A research project conducted at the University of Bergen (just published in the journal Nature Climate Change) sought to shed some new light on the question of what people emphasise when they think about climate change. Using data from the 2013 online ‘Norwegian Citizen Panel’, we used ‘open-ended’ questions to collect the views of the public and use emerging text analysis tools to analyse the texts we receive – one from each respondents.
Open-ended questions are unusual on surveys, which tend to employ items with numerical scales, whereas the data we analysed were people’s written responses to the question ‘what comes to mind when you hear the words ‘climate change?’ This allowed people to identify themselves the aspects of climate change they thought were important, and permitted more nuanced answers than with traditional ‘closed’ questions.

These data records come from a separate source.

We ran Tersoff (force field) on ordered Ge0.75Si0.25 (P-4m2) (-3% biaxial strain in the (100) plane) and found that its lowest q = 0 optical phonon frequency ν_opt (minus sign if imaginary) is 164.2 cm-1.

We ran rigid-ion Morse (force field) on rutile GeO2 (+2.4% biaxial strain in the (001) plane, other dimensions held) (remark: without LO-TO splitting) and found that its top zone-centre optical mode is 914 cm-1. In experiments on unstrained GeO2 (rutile, P42/mnm), the highest zone-centre phonon is 870 cm⁻¹ (single crystal, nonpolarized backscattering Raman).

We ran r2SCAN on Fe4LaSb12 (Im-3) (remark: doubtful) and found that its near-Fermi-level density of states (DOS, window half-width ≈ 0.4 eV) is 0.276 states/eV per atom and its electron spin polarization in an energy window around EF is -74.13 %.

When WMo2VS8 (Imm2) (-2.4% biaxial strain in the (010) plane) is calculated with r2SCAN+D3(BJ), the first-shell S bond distance (max.) is 2.385 Å and the strain perpendicular to the (010) plane is 0.866 %.

We ran HSE06@PBE on ordered W0.25Mo0.75Te2 (Pmm2) (+0.5% uniaxial strain along [100]) and found that its theoretical minimum direct band gap is 1.254 eV.

When SnGeSi4N8 (Pm) (-0.5% biaxial strain in the (001) plane) is calculated with PBE, the theoretical minimum direct band gap is 2.746 eV.

When alpha-Ta2C (P-3m1) (+2% biaxial strain in the (0001) plane) is calculated with PBE, the lowest q = 0 optical phonon frequency ν_opt (minus sign if imaginary) is 117.4 cm-1.

When H2ZnSO5 (P-1) (-3.6% biaxial strain in the (100) plane) is calculated with r2SCAN, the lattice parameter a is 5.250 Å, the b-axis length is 4.947 Å, the unit cell dimension c is 7.218 Å, the theoretical density is 3.552 g/cm3, the average nearest-neighbor distance is 1.371 Å and the minimum distance from Zn to its nearest neighbors is 2.010 Å. As measured, unstrained H2ZnSO5 (monoclinic, C2/c) has a density of 3.2 g/cm³.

Calculated properties

Crystal & Symmetry & Case & Method & Surface energy per unit area [J/m2] \\
\hline
AlSb16Si7Zn8(213) & I-4 & - & r2SCAN & 0.7 \\
La7BiTa8O8N16 & Fmm2 & (110) surface & r2SCAN & 1.8 \\
Bi2O2Se & I4/mmm & (103) surface & r2SCAN & 0.5 \\
Hf2Ni2Pd & P4/mbm & (001) surface, no spin & r2SCAN & 2.2 \\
We ran DFT-PBEsol on Cu2HgGeS2Te2 (space group C2) (+2% biaxial strain in the (010) plane, other dimensions held) (remark: without LO-TO splitting) and found that its highest optical phonon frequency at Γ is 306 cm-1. When monoclinic Pt2PbSrBa2O6 (space group Cm, no. 8) is calculated with SevenNet-l3i5 (machine-learned potential) (remark: without LO-TO splitting), the highest optical phonon frequency at Γ is 556 cm-1. When tetragonal ZnHfSc2N (space group P4/mmm, no. 123) is calculated with PET-OMat-S (machine-learned potential) (remark: without LO-TO splitting), the highest optical phonon frequency at Γ is 554 cm-1. When trigonal barium zinc oxide (space group P3121, no. 152) (-3% axial strain along [1-100] at fixed cross-section) is calculated with rigid-ion Morse (force field) (remark: without LO-TO splitting), the highest optical phonon frequency at Γ is 757 cm-1. When Mg2GeO4 (space group Fd-3m) (at 6 GPa) is calculated with DFT-PBEsol (remark: without LO-TO splitting), the highest optical phonon frequency at Γ is 775 cm-1. Experiment gives Mg2GeO4 (Fd-3m) at ambient pressure a highest zone-centre phonon of 777 cm⁻¹ (powder, Raman). When TiTaWAg (space group P4mm) is calculated with DFT-PBEsol (remark: without LO-TO splitting), the highest optical phonon frequency at Γ is 260 cm-1. We ran DFT (r2SCAN) on rhombohedral W2SrBa2O9 (space group R-3m, no. 166) (strained +1.12% in shear between [1-100] and [0001]) (remark: without LO-TO splitting) and found that its highest optical phonon frequency at Γ is 885 cm-1. We ran DFT (r2SCAN) on trigonal Ge2ZnS2Te (space group P3m1, no. 156) (remark: doubtful: it relaxed to a cell whose proportions differ from the given one's by over 8%; without LO-TO splitting) and found that its highest optical phonon frequency at Γ is 362 cm-1.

DFT results

C49 TiSi2(001) (Cmcm), 8.9 Å film / DFT (PBE) / E_surf: 1.65 J/m²
MnP-type NiSi (Pnma), (100) surface, 10.2 Å film / DFT-LDA / DOS near EF (about ±0.2 eV): 0.433 states/eV per atom
wurtzite GaAs (P63mc) / DFT (PBEsol) / average volume per atom: 22.6 Å³ per atom [expt.: GaAs (F-43m): volume = 22.59 Å³/atom (diffraction)]
SrB6(110) (Pm-3m), 11.9 Å film / DFT (r2SCAN) / calculated energy gap: 0.00 eV [expt.: bulk SrB6 (cubic hexaboride (CaB6 type), Pm-3m): band gap = 1.0 eV (20 K, ARPES)]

Computed values

1. Sn6ScCa (space group P4/mmm): DFT-PBEsol lattice constant a 4.633 Å, lattice constant c 9.180 Å
2. Cd6S5Se (space group P-4m2), substitutional Hg on the Cd site (HgCd) (site 1 of 3), 1/12 substitution: DFT-r2SCAN lattice constant a 4.195 Å, lattice constant c 17.77 Å, mean distance from the doped site to its 4 nearest neighbours 2.575 Å, change in volume per atom 0.244 %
When Cd2HfO4 in C2/m is calculated with HSE06, the theoretical bandgap is 3.17 eV.
We ran r²SCAN on In2BNP2 in Cm (-0.75% uniaxial strain along [001]) (remark: doubtful: the gap is so narrow that the bands may be crossed or inverted) and found that its theoretical bandgap is 0.06 eV.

The length of people’s answers ranged from one word to several sentences. People wrote these texts directly into their web browsers at home (pretty much all Norwegians have Internet access, making this kind of study easier and more robust). The topics expressed in the answers are diverse, ranging from melting ice at the poles, via more intense weather to effects on society and the role played by humans in causing climate change.
From the 2,000 answers that were collected, we found four overall themes, presented in order of declining prevalence:
- Weather and ice: an emphasis on the physical manifestations of climate change, notably through melting ice, more rain and storms (but not so far heat waves, this being Norway)

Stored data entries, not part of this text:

1. ThCr2Si2-type LaCo2P2 [I4/mmm], at 6 GPa: WC magnetic moment 0.21 Bohr magnetons per atom [observed: LaCo2P2 (I4/mmm): net moment = 0.184 μB/atom (at 2 K, from Arrott plots of the magnetisation, on a single crystal)]
2. RbLiCdSe2 [I-4m2]: DFT-PBEsol hole effective mass (harmonic mean over directions) 0.452 m_0, Hill shear modulus 13.19 GPa, VRH Young's modulus 33.52 GPa, C11 57.46 GPa, C12 9.03 GPa
3. GeC [R-3m]: PBEsol on HSE06 bands+SOC (remark: doubtful) directionally averaged electron mobility at 300 K 499.3 cm²/Vs, electron mobility parallel to c at 300 K 649.0 cm²/Vs, average electron mobility in the strained plane at 300 K 536.7 cm²/Vs, μ_p at 300 K (isotropic average) 562.1 cm²/Vs, μ_h (⊥ c, 300 K) 787.3 cm²/Vs, 300 K hole mobility along the crystallographic c axis 111.7 cm²/Vs
4. CaIrSi3 [I4mm]: PBEsol+U cell volume per atom 17.1 A^3/atom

| formula | symmetry | case | method | remark | result |
|---|---|---|---|---|---|
| α-Al2O3 | R-3c | C on O's site next to C on O's site, charge -2, atom: C with 4 Al at 1.86 to 2.20 Å and 1 C at 1.90 Å, part of the defect | PBEsol ΔSCF on r²SCAN geometries | such values missed their lab check; less sure, as charge may have moved towards the hole | C 1s core-level binding energy shift relative to substitutional C on the Al site in charge state +1 -11.34 eV |
| amorphous SiO2 with 4.1 OH per nm² | - | C atom (in a molecule with no bond to the surface; bonded to 2 O and C) of intact adsorbed tBuCOOH, coverage 0.69 per nm² | HSE06 ΔSCF on r²SCAN+rVV10 geometries | not checked against measurements; one small patch, and a learned potential made the glass; the surface is metastable, as it has a lower form; less sure, as electrons probably drifted into a level that the hole pulls down | core-level C 1s binding-energy shift (relative to C bonded to 2 O and C in gaseous tBuCOOH) 0.16 eV |
| bare monoclinic HfO2(-111) | - | C atom (bonded to H and 2 C) of intact adsorbed hexafluoroacetylacetone (enol), coverage 0.76 per nm² | r²SCAN ΔSCF on r²SCAN+rVV10 geometries | not checked against measurements; at best metastable, as a reacted form is lower | C 1s core-electron binding energy shift (ΔCEBE) relative to C bonded to H and 2 C in the free Hhfac molecule -2.08 eV; initial-state part of the C 1s shift (relative to C bonded to H and 2 C in gaseous Hhfac) -0.67 eV; final-state (screening) part of the C 1s shift (relative to C bonded to H and 2 C in gaseous Hhfac) -1.41 eV |
| bare Mo(110) | - | C atom (bonded to 2 O and C, and to Mo of the surface) of intact adsorbed tBuCOOH, coverage 0.89 per nm² | r²SCAN ΔSCF on r²SCAN+rVV10 geometries | not checked against measurements | core-level C 1s binding-energy shift (relative to C bonded to 2 O and C in gaseous tBuCOOH, after adding the adsorbate-free surface's work function) -3.52 eV; initial-state part of the C 1s shift (relative to C bonded to 2 O and C in gaseous tBuCOOH, after adding the adsorbate-free surface's work function) 0.20 eV; final-state (screening) part of the C 1s shift (relative to C bonded to 2 O and C in gaseous tBuCOOH, after adding the adsorbate-free surface's work function) -3.72 eV |
| H_fcc/Ru(0001) at θ_H = 1 | - | C atom (in C2H3; bonded to 2 H and C, and to Ru of the surface) of reacted C2H2 (turned into C2H3 (with H from the slab, on Ru)), adsorbed at an areal density of 0.99/nm² | r²SCAN ΔSCF on r²SCAN+rVV10 geometries | not checked against measurements; other products may be lower | C 1s core-electron binding energy shift (ΔCEBE) relative to C bonded to H and C in the free C2H2 molecule, corrected by adding the adsorbate-free surface's work function -2.73 eV; initial-state part of the C 1s shift (relative to C bonded to H and C in gaseous C2H2, after adding the adsorbate-free surface's work function) 1.39 eV; final-state (screening) part of the C 1s shift (relative to C bonded to H and C in gaseous C2H2, after adding the adsorbate-free surface's work function) -4.12 eV |
| unpassivated silicon (100) in the p(2×2) tilted-dimer structure | - | C atom (bonded to 3 H and C) of intact adsorbed BuSH, adsorbed at an areal density of 0.85/nm² | r²SCAN ΔSCF on r²SCAN+rVV10 geometries | not checked against measurements | core-level C 1s binding-energy shift (relative to C bonded to 3 H and C in gaseous BuSH) -0.87 eV; initial-state part of the C 1s shift (relative to C bonded to 3 H and C in gaseous BuSH) 0.85 eV; final-state (screening) part of the C 1s shift (relative to C bonded to 3 H and C in gaseous BuSH) -1.72 eV |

First-principles data

[r2SCAN] Ga2Al3PAs4 in R3m: CBM effective mass = 0.16 m_0
[r2SCAN] Cs2Na3Br5 in No. 12: CBM effective mass = 0.37 m_0
[r2SCAN] Cd2Zn6Se5STe2 in No. 8: CBM effective mass = 0.12 m_0
[HSE06+D3(BJ)] RhTeCl in No. 12, isolated sheet, 3 layers (remark: doubtful): CBM effective mass = 0.70 m_0
[HISS] Cu2CdSiS3Se in No. 8: CBM effective mass = 0.22 m_0
[PBEsol] Cs2LiAgBr4 in No. 99: CBM effective mass = 0.31 m_0
[r2SCAN] BiSb3Si6S18 in P3: CBM effective mass = 0.86 m_0
[r2SCAN+D3(BJ)] In2Te2S3 in No. 12: CBM effective mass = 0.17 m_0
[PBEsol] FrNaH2 in No. 129: CBM effective mass = 0.41 m_0
[r2SCAN] Li3Hg2In3Se6S2 in P1: CBM effective mass = 0.18 m_0
[PBEsol] RaSr2S3 in No. 164: CBM effective mass = 0.42 m_0
[r2SCAN] Fr3HF2 in P-3m1: CBM effective mass = 0.39 m_0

Simulation summary

Task: estimate the vdW-DF2 result for an iridium-for-ruthenium substitution in NaCa3RuO6 in No. 167 (1/4 substitution) (remark: not the ground state; doubtful: the moment doesn't fit the electron count, so bands are partly filled on this k-mesh).
Answer: net spin moment of the cell 8.603 μB and largest spin moment on one atom 1.893 μB

Q: What does r²SCAN give for Ti substituting for Ag in chalcopyrite AgAlS2 in I-42d (1 in 10)?
A: The net spin moment of the cell is 2.926 μB and the largest spin moment on one atom is 1.796 μB.

Task: estimate the r²SCAN+D3(BJ) result for a neutral B interstitial in VB2F8 in C2/m (33-atom cell).
Answer: net spin moment of the cell 10 μB and largest spin moment on one atom 2.511 μB

Q: What does GGA-PBEsol give for a chlorine-for-oxygen substitution in fluorite plutonium dioxide (1/16 substitution)?
A: The net spin moment of the cell is 33 μB and the largest spin moment on one atom is 3.778 μB.

Q: What does r²SCAN+rVV10 give for H substituting for O (2-fold site) in Sr3V2O8 in R-3m (1 in 16)?
A: The net spin moment of the cell is 1 μB and the largest spin moment on one atom is 0.671 μB.

Q: What does r²SCAN give for Ir substituting for Nb in NbVO5 in Pnma (1 in 4)?
A: The net spin moment of the cell is 2 μB and the largest spin moment on one atom is 0.843 μB.

Task: estimate the DD-r²SCANH result for As substituting for W (site 2 of 2) in monoclinic WO3 in P21/c (1 in 8) (remark: doubtful).
Answer: net spin moment of the cell 0.500 μB and largest spin moment on one atom 0.101 μB

Task: estimate the r²SCAN+rVV10 result for a lead-for-silver substitution in silver dichromate in No. 12 (1/6 substitution).
Answer: net spin moment of the cell 1 μB and largest spin moment on one atom 0.269 μB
r2SCAN meta-GGA predicts that Au1 Ca1 S3 Y1 (Cmcm, #63) has an E_above_hull of 138 meV/atom, a cohesive energy of 4.80 eV atom⁻¹, a density ρ of 5.36 g/cm³ and a formation energy with SOC of -1.715 eV atom⁻¹.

DFT results

RbGeSbBr6 (space group P312), (11-20) face, film thickness 10.8 Å by rev-vdW-DF2 -> valence band maximum below the vacuum level 6.39 eV
InGa5Al4P6Sb4 (space group C2) by DFT (PBEsol) -> hole eff. mass (directional harmonic avg.) 0.172 mₑ, formation energy referenced to the Imm2 phases of In3Al2P3Sb2 and Ga3Al2P3Sb2 0.392 meV per atom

Experiment gives unstrained TiO2 (anatase, I41/amd) a smallest direct gap of 3.5 eV.
Q: What does HSE06 give for TiO2 [Pna21] (-1% uniaxial strain along [010])?
A: The computed lowest direct bandgap is 4.956 eV.

Q: What does HSE06 give for O8PtSn3 [Immm]?
A: The computed electronic band gap is 2.23 eV.

Task: estimate the r2SCAN result for CsKAuP [P21/m].
Answer: shortest Au–X distance (X in the first shell) 2.404 Å and distance from gold to the furthest atom in its first coordination sphere 2.404 Å

Q: What does RS-DDH give for CsLuO2 [P63/mmc]?
A: The computed lowest direct bandgap is 5.031 eV.

Q: What does PBEsol give for Pt3Si3Ti2Zr [P3m1]?
A: The frequency of the lowest Γ-point optical mode (negative values denote imaginary frequencies) is 74.44 cm⁻¹, the relative permittivity ε_r (electronic contribution, averaged over directions) is 17.55 and the directionally averaged long-wavelength refractive index is 4.189.

Q: What does r2SCAN give for AlI4Na [I-4]?
A: The computed lowest direct bandgap is 4.514 eV.

As measured, unstrained Ag5Sr (P6/mmm) has a volume of 21.29 Å³/atom (diffraction).
Q: What does CHGNet 0.3.0 (machine-learned potential) give for Ag5Sr [P6/mmm] (-3% biaxial strain in the (11-20) plane)?
A: The V/N is 22.0 Å³ per atom.

Q: What does optB88-vdW give for CaPRh [I41md]?
A: The V/N is 19.3 Å³ per atom.

In the lab, Ni2Si (Pnma) shows a band gap of 0 eV (metallic, no gap).
Task: estimate the LDA+SOC result for Ni2Si [P-62m].
Answer: computed electronic band gap 0.00 eV

Q: What does PBEsol give for C4Ge2Pb3Sn3 [Cm]?
A: The bulk modulus B_0 is 79 GPa.

Task: estimate the PET-OMAD-S (machine-learned potential) result for TaW2B6 [R-3m] (-0.5% uniaxial strain along [11-20]).
Answer: frequency of the lowest Γ-point optical mode (negative values denote imaginary frequencies) 95.42 cm⁻¹

Q: What does HSE06 give for Al3AsSb2 [P3m1]?
A: The computed lowest direct bandgap is 1.076 eV.

Q: What does PBEsol give for Ba3OS4Sn [R3m]?
A: The harmonic mean of the directional hole effective masses is 0.945 mₑ, the Hill shear modulus is 12.35 GPa, the polycrystalline Young's modulus (Hill) is 33.60 GPa, the elastic constant C11 is 70.10 GPa and the elastic constant C12 is 48.98 GPa.

Task: estimate the PBEsol result for Ir3Si2 [P-3m1].
Answer: E_form -0.65 eV/atom

Task: estimate the r2SCAN result for Sr2PdTeO6 [C2/m].
Answer: electron effective mass m* 2.59 mₑ

Q: What does PBEsol give for NaLiSeO4 [I-4] (remark: doubtful)?
A: The harmonic mean of the directional hole effective masses is 8.164 mₑ.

- Future consequences for humans, including concern for children and grandchildren
- Money and consumption, including both the negative effects of consumer society, the need to help poorer countries and hints about economic motives behind climate policies
- Attribution. What causes climate change: humans, nature, or a combination
The categories map fairly well onto the three IPCC working groups: physical science (topics 1 and 4); impacts (topic 2) and mitigation (at least some relation to topic 3). Topic 1 (weather/ice) accounted for almost half the responses; topic 4 (attribution) was the smallest at about 15 percent.
Older respondents had a tendency to emphasise weather and ice, whereas younger respondents were more likely to mention consequences for humans. We speculate that older respondents may have first learned about climate change in the 1980s when physical manifestations (such as melting ice sheets) were emphasised, whereas recent years have seen more discussion about the effects of climate change on human settlements, water availability, and food supply.
The words that were used the most were “extreme weather” (one word in Norwegian), “weather”, “warmer”, “natural catastrophes” and “human-made”.
There are several advantages to open-ended questions in survey research. Firstly, the open format enables the researcher to find out more about what people associate with a given subject, which is particularly useful when the subject is technically complex or multi-faceted. Closed questions may give precise numeric indicators of where people locate themselves on dimensions such as concern about climate change, but it is harder to gauge whether climate change to them is mostly about consequences, or about causes, or something else entirely (polar bears? electric vehicles? taxes?).
Open-ended questions allow us to access such thoughts more directly and to frame our analyses a different way: thus, the statements ‘climate change is mostly human-made’ and ‘climate change is not human-made’ could belong in the same category on our analysis, as both focus on causes (rather than, say, impacts). The way that researchers frame their analyses can have powerful effects on the wider discourse: could it be that ‘closed-ended’ questions have promoted the idea of a dichotomous split between ‘sceptics’ and ‘believers’ in human-causation of climate change
Second, allowing respondents to use their own words permits more nuances to make it through the survey matrix. notably, we found that among those most strongly wedded to the “attribution” topic, between one-quarter and one-third suggested there might be both human and natural causes of climate change. This held despite the fact that most of these respondents dismissed human causation of climate change in a closed question posed elsewhere in the study. It is thus possible that more varied and less polarised opinions may be uncovered when people are allowed to use their own words in survey research.